Why then (to paraphrase one negative review) was I so bored?
War is a long film, and for much of the runtime, incredibly slow. That in itself isn't normally a problem for me, if I'm invested in the story and engrossed by the script. The fact that I wasn't tells me the storytelling here is the weakest aspect of the whole enterprise. Quite simply, we've seen it all before. Stories about oppression and slavery are ten a penny. We've seen holocaust films before, we've seen prison break films before, we've seen mad-general films before. And we've seen all the clichés that go with them.

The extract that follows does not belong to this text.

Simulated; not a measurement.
{"formula": "NiFe2S4", "space_group": "Fd-3m", "property": "orbital make-up of the electronic states", "method": {"name": "r²SCAN, with Löwdin's projections of the states", "program": "our DFT code", "known_error": "In our tests on 61 crystals, our DFT code and VASP agreed within 0.05 eV on a centre and 1 point on a share nine times in ten, but another choice of orbitals often changes a share by 10 to 60% of itself, and typically moves a centre by 0.1 eV, or by 0.3 for an early metal's d and 0.7 for a metal's p."}, "notes": ["Our DFT code projects the states on free atoms' orbitals, made orthogonal by Löwdin's method, and our own script averages over energy, so counts and shares are approximate.", "A shell's centre is the mean energy of the middle 80% of its filled states, over all its element's atoms, and its marks are the means around their 10% and 90% points. Its count includes its share of the bonds, so a formally empty shell has one too.", "Energies are from the Fermi level, and states are counted down to −12 eV, or −17 for S 3p. A shell may have gaps between its marks, so its centre is a mean and needn't be a level. Weight in a distant band can pull a mark far out, and the centre too.", "Densities of states are of both spins, and are converged to about 5%, except beside narrow peaks and in dips. Those at the Fermi level are averaged over about 0.1 eV, so beside a steep edge they take in its tail.", "The rest of the states lies in shells that aren't named, such as most elements' outer s, or in no orbital, as between the atoms. Most metals' empty p shells aren't projected on, so their neighbours' counts and shares take in part of that weight.", "The remaining notes are on the crystal's structure and ground state.", "Without a U, r²SCAN can turn an insulating sulfide or selenide with moments into a metal, as r²SCAN did GaV₄S₈ in our tests, though most such metals had no gap in HSE06 either.", "r²SCAN can give a metal moments that are too large, or that the real one lacks, and can choose the wrong order."], "caution": "The crystal's structure or ground state is in some doubt; see the notes after the results.", "structure": {"origin_choice": 2, "cell": {"a": 9.416}, "sites": [["Ni", "8a", 0.125, 0.125, 0.125], ["Fe", "16d", 0.5, 0.5, 0.5], ["S", "32e", 0.2565, 0.2565, 0.2565]], "relaxed_in": "r²SCAN", "starting_structure": "a guess, made by putting other elements into another crystal's structure, and relaxing or resizing it with learned potentials"}, "values": {"filled_shells": {"Ni 3d": {"electrons_per_atom": 8.7, "centre_eV": -2.12, "lower_mark_eV": -4.7, "upper_mark_eV": -0.8}, "Fe 3d": {"electrons_per_atom": 6.6, "centre_eV": -2.84, "lower_mark_eV": -5.3, "upper_mark_eV": -0.6}, "S 3p": {"electrons_per_atom": 4.5, "centre_eV": -4.58, "lower_mark_eV": -6.7, "upper_mark_eV": -1.7}}, "states_at_the_fermi_level_per_eV_per_atom": 0.39, "mean_states_per_eV_per_atom_in_ranges_from_the_fermi_level": {"−1.5 to 0 eV": 0.8, "−0.3 to 0 eV": 0.45, "0 to 0.3 eV": 0.42, "0 to 1.5 eV": 0.73}, "shares_at_the_fermi_level_percent": {"Fe 3d": 43, "S 3p": 31, "Ni 3d": 20, "the rest": 6}, "states_at_the_fermi_level_per_eV_per_atom_of_its_element": {"Ni 3d": 0.55, "Fe 3d": 0.58, "S 3p": 0.21}}, "ground_state": {"method": "r²SCAN", "program": "our DFT code", "energy_above_hull_meV_per_atom": 67, "magnetic_order": "antiferromagnetic"}, "notes_on_the_results": {"notes": ["Within 1.5 eV of the Fermi level the density of states, per eV and atom and averaged over about 0.1 eV, is highest (1.45) at +0.70 eV. It stays above half of that from +0.48 to +1.08 eV. Within 1.5 eV of the Fermi level it is lowest (0.24) at +0.30 eV.", "The remaining notes are on the crystal's structure and ground state.", "In its magnetic order, a distortion shifts atoms by up to 0.08 Å, which is averaged out in the structure that is given."]}, "run_times": {"this_property": ["Our DFT code, r²SCAN single point with density of states (28 atoms, 144 k-points, 700-point k-mesh for the density of states, spin-polarised): 2.6 min on 16 vCPUs (AMD EPYC)."]}}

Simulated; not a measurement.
{"formula": "SiAsS3", "space_group": "C2/m", "property": "Seebeck coefficient against doping and temperature", "of": {"carriers": "holes"}, "method": {"name": "Boltzmann equation at a constant relaxation time, on HSE06's bands with spin–orbit coupling, as our own script fitted them to its levels and r²SCAN's", "program": "The DFT code and BoltzTraP2 26.3.1", "known_error": "In our only tests with gaps over 1 eV in r²SCAN, on three oxides and TiCoSb, whose gaps reach 2.2 eV, it fell short of all 14 measured coefficients, typically by a third."}, "notes": ["BoltzTraP2 interpolated the bands from 497 k-points that symmetry leaves distinct, and misses further points near the edges by about 1 meV.", "Each mass is that of one parabolic band with as many holes and the same conductivity or Seebeck coefficient.", "The values without an axis are for grains of all orientations side by side. In so low a symmetry the axes are the conductivity's principal ones, which are found anew at each doping and temperature.", "While one sign of carrier conducts, the coefficient depends on how the relaxation time changes with energy, and not on its length. The second set of values has scattering in proportion to the density of states, which in doped crystals missed measurements by more, nearly always falling short, and sometimes had the wrong sign.", "The highest power factor is sought among the dopings of 10¹⁷ to 10²¹ per cm³ that give the coefficient the carriers' own sign, and leave the Fermi level within 0.5 eV of the gap.", "Doping only moves the Fermi level in the static crystal's bands, which is crude at 10²¹ per cm³. Phonon drag and polarons are left out, and whether the crystal can be so doped or so heated isn't calculated.", "The remaining notes are on the crystal's structure and ground state.", "The gap in r²SCAN+rVV10 is typically 20 to 30% too narrow, by our tests."], "values": {"net_doping_per_cm3": [1e+18, 1e+19, 1e+20, 1e+21], "seebeck_coefficient_microvolt_per_K": {"300 K": [612, 415, 224, 66], "600 K": [693, 495, 298, 114], "900 K": [734, 536, 338, 147]}, "seebeck_coefficient_with_scattering_by_density_of_states_microvolt_per_K": {"300 K": [560, 363, 178, 53], "600 K": [656, 458, 264, 93], "900 K": [703, 505, 308, 122]}, "seebeck_coefficient_by_axis_microvolt_per_K": {"best conducting": {"300 K": [614, 417, 228, 74], "600 K": [704, 506, 310, 126], "900 K": [749, 550, 353, 161]}, "second": {"300 K": [601, 404, 210, 40], "600 K": [665, 467, 269, 78], "900 K": [697, 498, 300, 105]}, "third": {"300 K": [629, 430, 234, 66], "600 K": [696, 498, 300, 109], "900 K": [729, 530, 332, 130]}}, "conductivity_over_relaxation_time_1e18_per_ohm_m_s": {"300 K": [0.023, 0.23, 2.2, 20], "600 K": [0.021, 0.21, 2.0, 19], "900 K": [0.019, 0.19, 1.9, 17]}, "conductivity_over_relaxation_time_by_axis_1e18_per_ohm_m_s": {"best conducting": {"300 K": [0.038, 0.38, 3.7, 37], "600 K": [0.037, 0.37, 3.6, 36], "900 K": [0.036, 0.36, 3.6, 35]}, "second": {"300 K": [0.02, 0.2, 1.9, 13], "600 K": [0.016, 0.16, 1.5, 11], "900 K": [0.012, 0.12, 1.2, 9.3]}, "third": {"300 K": [0.0097, 0.097, 0.99, 9.2], "600 K": [0.0094, 0.094, 0.94, 8.6], "900 K": [0.0086, 0.086, 0.85, 7.7]}}, "fermi_level_below_the_valence_band_top_eV": {"300 K": [-0.12, -0.06, 0.01, 0.13], "600 K": [-0.3, -0.18, -0.05, 0.12], "900 K": [-0.49, -0.31, -0.13, 0.1]}, "conductivity_mass_in_electron_masses": {"300 K": [1.2, 1.2, 1.3, 1.4], "600 K": [1.4, 1.4, 1.4, 1.5], "900 K": [1.5, 1.5, 1.5, 1.6]}, "seebeck_mass_in_electron_masses": {"300 K": [2.5, 2.5, 2.5, 2.2], "600 K": [2.3, 2.3, 2.3, 2.1], "900 K": [2.2, 2.2, 2.1, 2.0]}, "highest_power_factor_over_relaxation_time_1e10_W_per_m_K2_s": {"300 K": 13, "600 K": 27, "900 K": 38}, "doping_at_that_power_factor_per_cm3": {"300 K": 3e+20, "600 K": 5e+20, "900 K": 7e+20}, "seebeck_coefficient_at_that_power_factor_microvolt_per_K": {"300 K": 146, "600 K": 166, "900 K": 171}, "gap_of_these_bands_eV": 2.36}, "structure": {"cell": {"a": 13.518, "b": 3.459, "c": 9.608, "beta": 96.92}, "sites": [["Si", "4i", 0.0934, 0, 0.3086], ["As", "4i", 0.4088, 0, 0.0438], ["S", "4i", 0.0616, 0, 0.7626], ["S", "4i", 0.1726, 0, 0.1316], ["S", "4i", 0.3669, 0, 0.5594]], "relaxed_in": "r²SCAN+rVV10", "starting_structure": "a calculated one from the Alexandria database"}, "ground_state": {"method": "r²SCAN+rVV10", "program": "dft", "energy_above_hull_meV_per_atom": 97, "magnetic_order": "none"}, "notes_on_the_results": {"notes": ["The bands are r²SCAN's, corrected by a fit to HSE06's own levels at 50 k-points. Near the edges the fit misses a point that is left out of it by about 6 meV, on average.", "The bands have a gap of 2.36 eV, against a gap of 1.90 eV in r²SCAN with spin–orbit coupling.", "Within 0.3 eV of their top, the valence bands have maxima at a point near k = (0.01, 0.1, −0.5) (2 valleys) and at a point near k = (0, 0.07, 0.5) (2 valleys, 0.25 eV lower). Here k is in the reciprocal axes of the conventional cell. Valleys with a barrier of under 15 meV between them count as one."]}, "run_times": {"this_property": ["r²SCAN single point, 2 runs (10 atoms): 8 s (60 k-points) and 20 s (180 k-points) on 4 vCPUs.", "r²SCAN single point with band energies (10 atoms, 60 k-points, bands at 89 k-points): 7 s on 16 vCPUs (AMD EPYC).", "r²SCAN single point with band energies, 3 runs (10 atoms, 60 k-points): from 10 s (bands at 30 k-points) to 18 s (bands at 59 k-points) on 4 vCPUs, summing to 39 s.", "r²SCAN+SOC single point with band energies, 8 runs (10 atoms, 60 k-points): from 8 s (bands at 9 k-points) to 29 s (bands at 120 k-points) on 16 vCPUs (AMD EPYC), summing to 2.5 min.", "Gaussian-process model of a hybrid's correction to the bands, 3 runs: 2 s each on 4 vCPUs (AMD EPYC), summing to 6 s.", "HSE06+SOC single point with band energies, 2 runs (10 atoms, 25 k-points, light settings): 56 s (bands at 18 k-points) and 90 s (bands at 23 k-points) on 16 vCPUs (AMD EPYC).", "BoltzTraP2, band interpolation and Boltzmann transport (10 atoms, 8 bands, 497 irreducible k-points): 4 s on 4 vCPUs (AMD EPYC).", "BoltzTraP2, band interpolation and search for valleys (10 atoms, 8 bands, 497 irreducible k-points): 3 s on 4 vCPUs (AMD EPYC).", "Together these used 87 vCPU-minutes."]}}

Have we been conned? Is this just another re-run of those but with a simian skin? Sadly, that's how it felt and even the incredible performance of Andy Serkis and the world class CGI can't disguise it. I wanted to see a flourishing ape society with its own mores and customs (as opposed to apes behaving like humans), I wanted to see a global struggle for supremacy. I wanted to see characters face moral challenges, with three-dimensional characters on both sides. And I wanted to see War, on a scale that would tip the balance in favour of one side…
Instead we get a predictable revenge plot, dull quest, earnest but shallow ruminations, and a second and third act that force us to spend the majority of the film inside a military compound, with a Colonel straight out of Apocalypse Now. Is that really where we want to be at the climax of a potentially classic trilogy?
It isn’t all bad news though, and if it sounds that way it’s because I’m paying the franchise the compliment of holding it to a high standard. As mentioned, Matt Reeves’ has made a film that looks and sounds impeccable with Revenant-like cinematography and Michael Giacchino’s impressive percussion-heavy score. Andy Serkis’ Caesar remains a superb character, incredibly realised by both the actor and Weta Digital. The opening act is actually superb, a powerful start that ends in tragedy. The climax is also impressive (if predictable) and ends on a satisfactory if not wholly satisfying note. Humans are thin on the ground, which is good, but there’s a decent subplot involving a young girl that I enjoyed and added to the story. Steve Zahn’s ‘Bad Ape’ is also a decent addition and although he straddles the line between entertaining and irritating, he just about comes down on the right side. He provides some badly needed comic relief, and like Caesar, is incredibly well rendered. Woody Harrelson’s performance is enjoyable too, even though his character is a walking cliché.
All in all then, a well-made movie with ostensibly everything you could want from this franchise; sadly hamstrung by routine storytelling and an excruciating pace.